§ **Given passage**
If you are dining at someone’s home bring a gift of flowers, imported spirits or candy. The family is the centre of Argentine life with extended families still having prominence. Children are seen as important so bring them a gift, as well as any senior family member. If you are given a gift, it is expected that you open it straight away.
Dress well when attending a home dinner party. Men should wear a jacket and tie. Women should wear a dress or a skirt and blouse, and don’t overdo the make-up. Arrive 30 to 45 minutes later than invited for a dinner party and phone the following day to thank your hosts.
Whether dining at a home or in a restaurant, table manners are considered very important. Wait for the host or hostess to tell you where to sit. There may be a seating plan. Table manners are Continental, thus hold the fork in the left hand and the knife in the right while eating. Don’t put your knife down while eating as North Americans do. Don’t begin eating until the hostess invites you to do so. Always keep your hands visible when eating, but do not rest your elbows on the table. Wait for a toast to be made before taking the first sip of your drink. It is considered polite to leave a small amount of food on your plate when you have finished eating. When you have finished eating, place your knife and fork across your plate with the prongs facing down and the handles facing to the right. Pouring wine is beset with many rituals and cultural taboos. If at all possible, avoid pouring wine until you are familiar with them.
Furthermore when dining out, be prepared to eat late as many restaurants don’t open till 8pm, with people starting to eat around 9pm. Although ten percent gratuity is added to the bill, a further ten percent tip is standard.
Argentines are a warm peoples and their unreservedness brings to the fore their passion and sentimentality. Argentina is one place you shouldn’t be too concerned about but a foot wrong. …it’s easier than the tango.

§ **Task requirements**
Use the passage on Argentine dining etiquette to answer these:
1. How late should a guest arrive for a dinner party?
2. In which hand is the fork held while eating?
3. Around what time do people start to eat when dining out?

§ **Stored data**
Calculated properties

formula & space group & case & method & remark & result \\
\hline
KLaAs & Imm2 & pressurized to 4 GPa & PET-MAD-S 1.6 (machine-learned potential) & - & average volume per atom 28.1 A^3/atom \\
Ga$_3$BP$_2$Sb$_2$ & Cm & +1.5% shear deformation between [100] and [010] & WC & - & D(E) averaged from about 0.2 eV below to about 0.2 eV above E$_F$ 0.047 states/eV per atom \\
Pt$_3$PbSb$_2$ & Cmcm & - & r2SCAN & - & formation energy -0.41 eV per atom \\
R-phase BiFeO$_3$ & - & +2% biaxial strain in (11$\bar{2}$0), no Poisson relaxation & HSE06 & - & electron band mass 2.30 m₀ \\
AgAl$_2$Se$_4$ & P$\bar{4}$2m & - & LDA & - & average volume per atom 23.8 A^3/atom \\
Hf$_2$WRu$_3$Si$_3$ & Amm2 & - & r2SCAN & - & D$_{calc}$ 11.47 g/cm^3; avg. NN distance r$_{NN}$ 2.519 angstrom; lattice constant a 3.695 angstrom; unit-cell parameter b 10.95 angstrom; unit-cell parameter c 6.646 angstrom; mean bond length between the Hf site and its 11 nearest neighbours 2.838 angstrom \\
Ni2SiO4 & Fd-3m & -1% uniaxial strain along [111] & rigid-ion Morse (force field) & - & total energy per atom referenced to zero strain 0.885 meV atom⁻¹; stress along the uniaxial loading direction (positive for tension) -2.985 GPa \\
Ti$_2$NbN$_3$ & Immm & -3% isotropic strain within the (010) plane & r2SCAN & - & average volume per atom 9.5 A^3/atom \\
ScInGa$_2$Se$_6$ & Imm2 & - & HSE06 & doubtful: the gap is so narrow that the bands may be inverted & directional harmonic mean hole mass ⟨1/m$_h$*⟩⁻¹ 0.148 m₀ \\
Ti$_4$GeC$_2$P & P$\bar{6}$m2 & - & MS-B86bl & doubtful: it includes the strain energy of another functional's geometry & formation energy -0.96 eV per atom \\
BaSrAl4S8 & C222 & +2% biaxial strain in the (100) plane & r2SCAN & - & average volume per atom 25.6 A^3/atom \\
NiAgIr$_3$ & Cm & - & rev-vdW-DF2 & - & D(E) averaged from about 0.2 eV below to about 0.2 eV above E$_F$ 1.253 states/eV per atom \\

Simulation summary

SrMoFeP2 [I-4m2] by HSE06 -> single-crystal elastic constant C13 54.54 GPa, single-crystal elastic constant C33 109.7 GPa, single-crystal elastic constant C44 23.43 GPa, largest on-site spin moment 2.823 μB, Poisson's ratio from the Hill-averaged bulk and shear moduli 0.305, longitudinal sound velocity v_l (polycrystalline) 5.067 km/s
Hf2VSSe5 [P3m1] by r2SCAN+D3(BJ) -> average DOS within approximately ±0.2 eV of the Fermi level 0.255 states/eV per atom, near-E_F spin polarization 69.32 %, largest on-site spin moment 1.471 μB
Ni2MoS2Se4 [P3m1], in the V2MoS2Se4 lattice by r2SCAN+rVV10 -> reflectance at 589 nm 32.56 %, refractive index at a wavelength of 589 nm 2.905, absorption index k at 589 nm 1.407, refractive index at a wavelength of 193 nm 1.467, absorption index k at 193 nm 1.899
Sr2AsI [R-3m] by LDA -> electron effective mass m* 0.42 m_e
XeC2O4F2 [C2/m], external pressure of 0.5 GPa by r2SCAN+D3(BJ) (remark: doubtful) -> reciprocal of the direction-averaged inverse hole effective mass 4.320 m_e
MgLaAgGa2 [I-4m2], in the MgLaAgSi2 lattice by r2SCAN-L -> average DOS within approximately ±0.2 eV of the Fermi level 0.435 states/eV per atom
Rh4Ni3 [Cm], external pressure of 7.5 GPa by optPBE-vdW -> magnetic moment per atom 0.30 μB per atom
Co4PtPd4 [I4/mmm] by MACE-MPA-0 (machine-learned potential) -> bulk modulus 188 GPa
Ba4AsSe3 [Pm-3m] by r2SCAN -> atomic volume 36.8 Å^3/atom
Nb2SiSe2 [R-3m] by r2SCAN+D3(BJ) -> atomic volume 20.0 Å^3/atom
Cu3Sn [P63/mmc] by r2SCAN -> reflectance at 589 nm 60.70 %, refractive index at a wavelength of 589 nm 2.971, absorption index k at 589 nm 3.804, refractive index at a wavelength of 193 nm 1.274, absorption index k at 193 nm 2.067
In6AlGaAs8 [Amm2] by r2SCAN -> atomic volume 26.9 Å^3/atom
Pd4In2SnSb [Pm] by HSE06 -> calculated band gap 0.00 eV
Nb2TaC2 [C2/c] by PBEsol -> bulk modulus 251 GPa
Zr2Sn2PtSe10 [P3m1] by rev-vdW-DF2 -> formation energy -0.75 eV per atom
CmS2 [P21/m], -0.8% [001] uniaxial strain by PBEsol -> magnetic moment per atom 0.00 μB per atom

§ **Answer for this exercise**
1. 30 to 45 minutes later than invited.
2. The left hand.
3. Around 9pm.